NLRB GC on Joint Employers

The NLRB Office of the General Counsel (OGC) issued an advice memorandum in Nutritionality, Inc. d/b/a Freshii. The OGC addressed whether the Freshii national chain was a joint employer with Nutritionality, Inc., which operated a single Fresii in Chicago. I'm something of a fast food connoisseur... but I've never heard of Freshii - I'll add it to the list.

This is a tricky issue for chains that operate under a franchise model. Sometimes - *cough* McDonald's *cough* - the corporate chain gets dragged in to labor disputes as a joint employer by the NLRB.

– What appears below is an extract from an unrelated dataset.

We ran DFT (r2SCAN) on Co1 Ni1 Te6 [No. 148] (remark: metallic, and in good metals electrons carry most of the heat) and found that its B/G ratio is 3.02, its vl is 3.59 km/s, its transverse speed of sound is 1.72 km/s, its average sound velocity is 1.94 km/s, its θD is 201 K and its minimum lattice contribution to the thermal conductivity is 0.47 W/(m K).
When As3 Sb1 Y4 [No. 65] is calculated with r²SCAN+rVV10 (remark: metallic, and in good metals electrons carry most of the heat), the B/G ratio is 1.48, the vl is 5.12 km/s, the transverse speed of sound is 3.05 km/s, the average sound velocity is 3.38 km/s, the θD is 341 K and the minimum lattice contribution to the thermal conductivity is 0.72 W/(m K).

The Freshii decision provides a great summary of the current state of the law in this area. The Board currently applies this standard:
NLRB Seal - Not official use.
The Board will find that two separate entities are joint employers of a single workforce if they “share or codetermine those matters governing the essential terms and conditions of employment.” To establish such status, a business entity must meaningfully affect matters relating to the employment relationship “such as hiring, firing, discipline, supervision, and direction.” As recently noted by the Board in CNN, the Board and the courts have also considered other factors in making a joint employer determination, including an employer’s involvement in decisions relating to wages and compensation, the number of job vacancies to be filled, work hours, the assignment of work and equipment, employment tenure, and an employer’s involvement in the collective bargaining process.
However, the GC has urged the NLRB to return to the "industrial realities" test of days gone by:
Under that standard, the Board finds joint employer status where, under the totality of the circumstances, including the way the separate entities have structured their commercial relationship, the putative joint employer wields sufficient influence over the working conditions of the other entity’s employees such that meaningful bargaining could not occur in its absence. This approach makes no distinction between direct, indirect and potential control over working conditions and results in a joint employer finding where “industrial realities” make an entity essential for meaningful bargaining.
In Freshii, the OGC concluded that the chain was not a joint employer under either standard.